* WHAT NEEDS TO BE DONE
If a line holds the word "estimate", copy it from the entries.

* DATASET EXCERPTS

## Ta3RuC2 in P63/mmc
MACE-MPA-0 (machine-learned potential) results
average volume per atom: 13.0 Å³ per atom

## Ge2SbGaTe5 in P3m1, no. 156, under biaxial strain of +0.8% in the (0001) plane
LDA results
average volume per atom: 26.5 Å³ per atom

## 3R-ScCuO2, under uniaxial strain of -1.2% in the [0001] direction
PBE results
average volume per atom: 13.0 Å³ per atom
experimental value: unstrained ScCuO2 (R-3m): volume = 12.75 Å³/atom (diffraction)

## Ti3B2Si in P63/mmc, no. 194, under biaxial strain of +0.8% in the (0001) plane
CHGNet 0.3.0 (machine-learned potential) results
average volume per atom: 13.2 Å³ per atom

## TiBiRu2O6 in R3, no. 146
PBE results
average volume per atom: 12.1 Å³ per atom

## fcc Ir, under biaxial strain of +1.5% in the (111) plane
LDA results
average volume per atom: 14.3 Å³ per atom
experimental value: unstrained Ir (Fm-3m): volume = 14.15 Å³/atom (diffraction)

## MnRuAs in P-62m, no. 189, under 6 GPa
PBEsol results
average volume per atom: 13.8 Å³ per atom
experimental value: MnRuAs (P-62m) at ambient pressure: volume = 14.76 Å³/atom (diffraction)

## TiC in P3m1, no. 156
rVV10 results
average volume per atom: 11.4 Å³ per atom
experimental value: TiC (Fm-3m): volume = 10.13 Å³/atom (diffraction)

## Ga7P2As5 in R3m
PBE results
average volume per atom: 22.9 Å³ per atom

## Ti3IrSi4 in Pm, -0.75% uniaxial strain along [100]
r2SCAN results
average volume per atom: 14.3 Å³ per atom

## Zr3SiO8 in P2/m, no. 10
MACE-MPA-0 (machine-learned potential) results
average volume per atom: 12.0 Å³ per atom

## Ag in R-3m, -1.5% uniaxial strain along [1-100]
EAM (force field) results
average volume per atom: 17.0 Å³ per atom
experimental value: unstrained Ag (Fm-3m): volume = 16.87 Å³/atom (diffraction)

Q: What does HSE06 hybrid DFT give for a (101)-oriented surface of tetragonal IrNiCu4 (space group P4/mmm, no. 123) (10.1 Å film)?
A: The density of states within about 0.2 eV of the Fermi level is 0.470 states/eV per atom.

Task: estimate the r²SCAN+D3(BJ) result for a two-dimensional (2D) nanosheet of monoclinic PtTa2S2Se4 (space group C2/m, no. 12) (2 layers).
Answer: density of states within about 0.2 eV of the Fermi level 0.143 states/eV per atom

Q: What does HSE06 hybrid DFT give for a (001)-oriented surface of monoclinic Ni3In4 (space group C2/m, no. 12) (4.9 Å film) (remark: doubtful: the average over energy may be far from the value at the Fermi level itself, and can even change the other way)?
A: The density of states within about 0.2 eV of the Fermi level is 0.443 states/eV per atom.

Task: estimate the PBEsol+SOC result for a (100)-oriented surface of orthorhombic TaFeSi (space group Pnma, no. 62) (6.1 Å film) (remark: doubtful: the result may owe much to the strain of another method's geometry).
Answer: density of states within about 0.2 eV of the Fermi level 1.059 states/eV per atom, largest spin moment on one atom 2.104 μB and largest orbital moment on one atom, in size 0.083 μB

Task: estimate the DFT (PBEsol) result for the (100) surface of BaMg2Ga6 (space group Immm) (4.3 Å film).
Answer: density of states within about 0.2 eV of the Fermi level 0.344 states/eV per atom

Task: estimate the DFT-LDA result for a thin film exposing the (101) face of HfTiSi (about 10 Å thick (on the ordered crystal's own axes), with Ta for the outermost Ti).
Answer: density of states within about 0.2 eV of the Fermi level 0.971 states/eV per atom

Q: What does r²SCAN+rVV10 give for the (100) surface of La2NiAl4Ge2 (space group I4/mmm) (8.5 Å film)?
A: The density of states within about 0.2 eV of the Fermi level is 0.471 states/eV per atom.

Q: What does r²SCAN+D3(BJ) give for a two-dimensional (2D) nanosheet of rhombohedral InBi2Te4 (space group R-3m, no. 166) (1 layer)?
A: The density of states within about 0.2 eV of the Fermi level is 0.474 states/eV per atom.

Q: What does PBEsol+D3 give for In2Ga2Te3Se3 [Cm] (remark: doubtful: it includes the strain energy of another functional's geometry)?
A: The E_f is -0.37 eV per atom.

Q: What does HSE06+BSE give for fluorite-type SiO2 [Fm-3m]?
A: The real part of the complex refractive index at 589 nm with excitonic effects is 2.066.
Experiment gives SiO2 (amorphous, fused quartz) a refractive index of 1.46 (visible).

Task: estimate the r2SCAN result for Na3MoO3F3 [R3] (-4.5% (0001) biaxial strain, out-of-plane dimension fixed).
Answer: lowest zone-center optical phonon frequency (negative if imaginary) 142.6 cm^-1, mean high-frequency relative permittivity 2.539, long-wavelength index of refraction (isotropic average) 1.593 and linear birefringence (e-ray index minus o-ray index) -0.097

Task: estimate the r2SCAN result for La2ZrScGe2 [Immm].
Answer: longest Ge bond length in the first coordination shell 3.338 Å

Q: What does PET-OMAD-S (machine-learned potential) give for Li2AgIn [F-43m]?
A: The cell volume per atom is 17.0 Å³ per atom.
Experiment gives it a volume of 17.74 Å³/atom (diffraction).

Task: estimate the HSE06 result for LaAuZnP2 [P3m1].
Answer: calculated smallest direct gap 0.662 eV

Task: estimate the SevenNet-0 (machine-learned potential) result for NiZnGa [Pmmm].
Answer: bulk modulus B 111 GPa

Q: What does r2SCAN give for K2LiGaF6 [Fm-3m]?
A: The static dielectric constant κ is 7.2.

Q: What does HISS give for Au2CrO2 [P-3m1] (remark: doubtful)?
A: The mean density of states in a window of roughly ±0.2 eV centred on EF is 0.154 states/eV per atom.

Task: estimate the PBEsol result for NaZrAsO5 [C2/c].
Answer: cell volume per atom 13.6 Å³ per atom

Task: estimate the GFN1-xTB (tight binding) result for BN [Fmm2] (shear strain of +4.5% between the [001] and [100] directions).
Answer: E_strain 17.53 meV per atom and shear component of the stress tensor 13.44 GPa

Task: estimate the PBEsol result for NiAuIn [Imma].
Answer: intrinsic resistivity at 300 K 33.0 μΩ·cm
DFT results

According to DFT-HSE06, Si2CN4 [Aea2, no. 41] (+1.2% strain applied along the [100] axis) (remark: without LO-TO splitting) has a highest optical phonon frequency at Γ of 2357 cm-1.

At the DFT-HSE06 level, Cu5Ge [R32] (+1.6% biaxial strain in the (0001) plane) (remark: without LO-TO splitting) shows a highest optical phonon frequency at Γ of 226 cm-1.

According to PET-OMat-S (machine-learned potential), RhCuAl2 [Fm-3m] (remark: without LO-TO splitting) has a highest optical phonon frequency at Γ of 297 cm-1.

According to optB88-vdW, AgGa3As2S2 [P-4m2, no. 115] (lattice fixed to that of AgGa3As2Se2) (remark: without LO-TO splitting) has a highest optical phonon frequency at Γ of 288 cm-1.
Within PET-OMat-S+D3(BJ) (machine-learned potential), ordered Ge₁.₅Sn₁.₅N₄ (space group P6̄, no. 174) is found to have an elastic constant C44 of 47.98 GPa and a highest zone-centre vibration of the computed cell of 821.9 cm⁻¹.
A15 Mo₃Ge was studied in r²SCAN, where its density of states within about 0.4 eV of the Fermi level equals 0.471 states/eV per atom.
Within PBE+D3(BJ), a sheet of VSn2S2Se4 (space group C2/m) (1 layer) is found to have an energy of formation of -0.37 eV per atom.
N substituting for C in SiC (space group C2/m) (1 in 14) was studied in PBE+D4 (remark: doubtful), where its net spin moment of the cell equals 0.270 μB and its largest spin moment on one atom equals 0.051 μB.
Within PBE0, C substituting for Ge in SnSiGe2 (space group P-4m2) (1 in 16) (remark: doubtful: the run may have ended in a false, metastable or unconverged electronic or spin state) is found to have a calculated gap between filled and empty levels of 0.000 eV.
Within GGA-PBEsol, SnSeS (110) (space group Imma, no. 74) (t_film = 13.3 Å) is found to have a surface energy of 0.34 J/m².
Within GGA-PBEsol, MnFeCo₂ intermetallic (space group Immm, no. 71) (remark: doubtful: it includes the strain energy of another functional's geometry) is found to have an energy of formation of 0.12 eV per atom.
Neutral Vac_Na (site 2 of 4) in sodium gold copper oxide (Na₆AuCuO₄) (space group Cmmm, no. 65) (48-atom simulation cell, with respect to the elemental phases) was studied in r²SCAN (remark: doubtful: it includes the strain energy of another functional's geometry), where its defect formation energy equals 2.88 eV.
Te2S (space group C2) was studied in PBE+D3(BJ), where its mean distance from S to its 2 nearest neighbours equals 2.560 Å and its mean distance from Te to its 2 nearest neighbours equals 2.721 Å.
The (010) face of cadmium arsenide (CdAs) (space group Pbca, no. 61) (t_film = 3.9 Å) was studied in GGA-PBEsol, where its electron affinity equals 3.79 eV.
Within GGA-PBE, CsCl-type CoSi (space group Pm-3m) is found to have a largest spin moment on one atom of 0.583 μB.
Within GGA-PBE, BaMn2As2 (space group I4/mmm) (remark: doubtful: the average over energy may be far from the value at the Fermi level itself, and can even change the other way) is found to have a density of states within about 0.4 eV of the Fermi level of 0.280 states/eV per atom.
Neutral P_Hf in TiP-type hafnium phosphide (cell size N_atoms = 32) was studied in r²SCAN, where its density of states within about 0.4 eV of the Fermi level equals 0.280 states/eV per atom.
Ga6P5As (space group C2) was studied in MACE-MPA-0 (machine-learned potential), where its bulk modulus equals 80 GPa.
Within HSE03, HfZrTiSiO8 (space group I-4m2) is found to have a calculated band gap of 5.09 eV.
Ge substituting for Si in a sheet of SnSiTe (25% Ge) was studied in r²SCAN, where its density of states within about 0.4 eV of the Fermi level equals 0.414 states/eV per atom.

Calculated properties

| compound | space group | case | functional | remark | result |
|---|---|---|---|---|---|
| PbRe₂ | I4/mmm, #139 | - | PBE | without LO-TO splitting | top zone-centre optical mode 213 1/cm |
| Ta2Nb3N5 | P-6m2 | -1.5% biaxial strain in the (0001) plane | PBE | - | minimum optical phonon frequency ω_min at the Γ point (imaginary modes negative) 92.28 1/cm |
| PNbS₄ | I-4, #82 | - | r2SCAN+D3(BJ) | - | mean atomic volume 24.4 Å3/atom |
| Zr2S3Se | P3m1 | - | PBE+D3(BJ) | - | C44 4.97 GPa; Poisson's ratio (Hill) 0.322 |
| Mo₂Si₅C₇ | R3m, #160 | - | SevenNet-l3i5 (machine-learned potential) | - | mean atomic volume 11.2 Å3/atom |
| In3AlSb2P2 | Amm2 | - | PBE | - | ΔE_f -0.17 eV per atom |
| PdPtSi₂ | Pmn2₁, #31 | +1.6% biaxial strain in the (100) plane | MACE-MPA-0 (machine-learned potential) | - | E_strained − E_unstrained 4.673 meV/atom; mean in-plane stress (negative in compression) 3.095 GPa |
| ZnPbSSe | P-6m2, #187 | - | rev-vdW-DF2 | - | calculated electronic band gap 0.00 eV |
| Ni3Ag3Sn2 | P-4m2 | - | WC | - | ΔE_f 0.02 eV per atom |
| Li6O2ClBr | P4/mmm | - | LDA | - | ΔE_f -2.00 eV per atom |
| Ruddlesden-Popper Sr3Mo2O7 | I4/mmm | +2% biaxial strain in the (001) plane | PET-OMAD-S (machine-learned potential) | - | mean atomic volume 13.5 Å3/atom |
| Al₅Y₃N₈ | Cmm2, #35 | - | TPSS | - | m_e* 0.41 m₀ |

* ANSWER AREA
Task: estimate the r²SCAN+D3(BJ) result for a two-dimensional (2D) nanosheet of monoclinic PtTa2S2Se4 (space group C2/m, no. 12) (2 layers).
Task: estimate the PBEsol+SOC result for a (100)-oriented surface of orthorhombic TaFeSi (space group Pnma, no. 62) (6.1 Å film) (remark: doubtful: the result may owe much to the strain of another method's geometry).
Task: estimate the DFT (PBEsol) result for the (100) surface of BaMg2Ga6 (space group Immm) (4.3 Å film).
Task: estimate the DFT-LDA result for a thin film exposing the (101) face of HfTiSi (about 10 Å thick (on the ordered crystal's own axes), with Ta for the outermost Ti).
Task: estimate the r2SCAN result for Na3MoO3F3 [R3] (-4.5% (0001) biaxial strain, out-of-plane dimension fixed).
Task: estimate the r2SCAN result for La2ZrScGe2 [Immm].
Task: estimate the HSE06 result for LaAuZnP2 [P3m1].
Task: estimate the SevenNet-0 (machine-learned potential) result for NiZnGa [Pmmm].
Task: estimate the PBEsol result for NaZrAsO5 [C2/c].
Task: estimate the GFN1-xTB (tight binding) result for BN [Fmm2] (shear strain of +4.5% between the [001] and [100] directions).
Task: estimate the PBEsol result for NiAuIn [Imma].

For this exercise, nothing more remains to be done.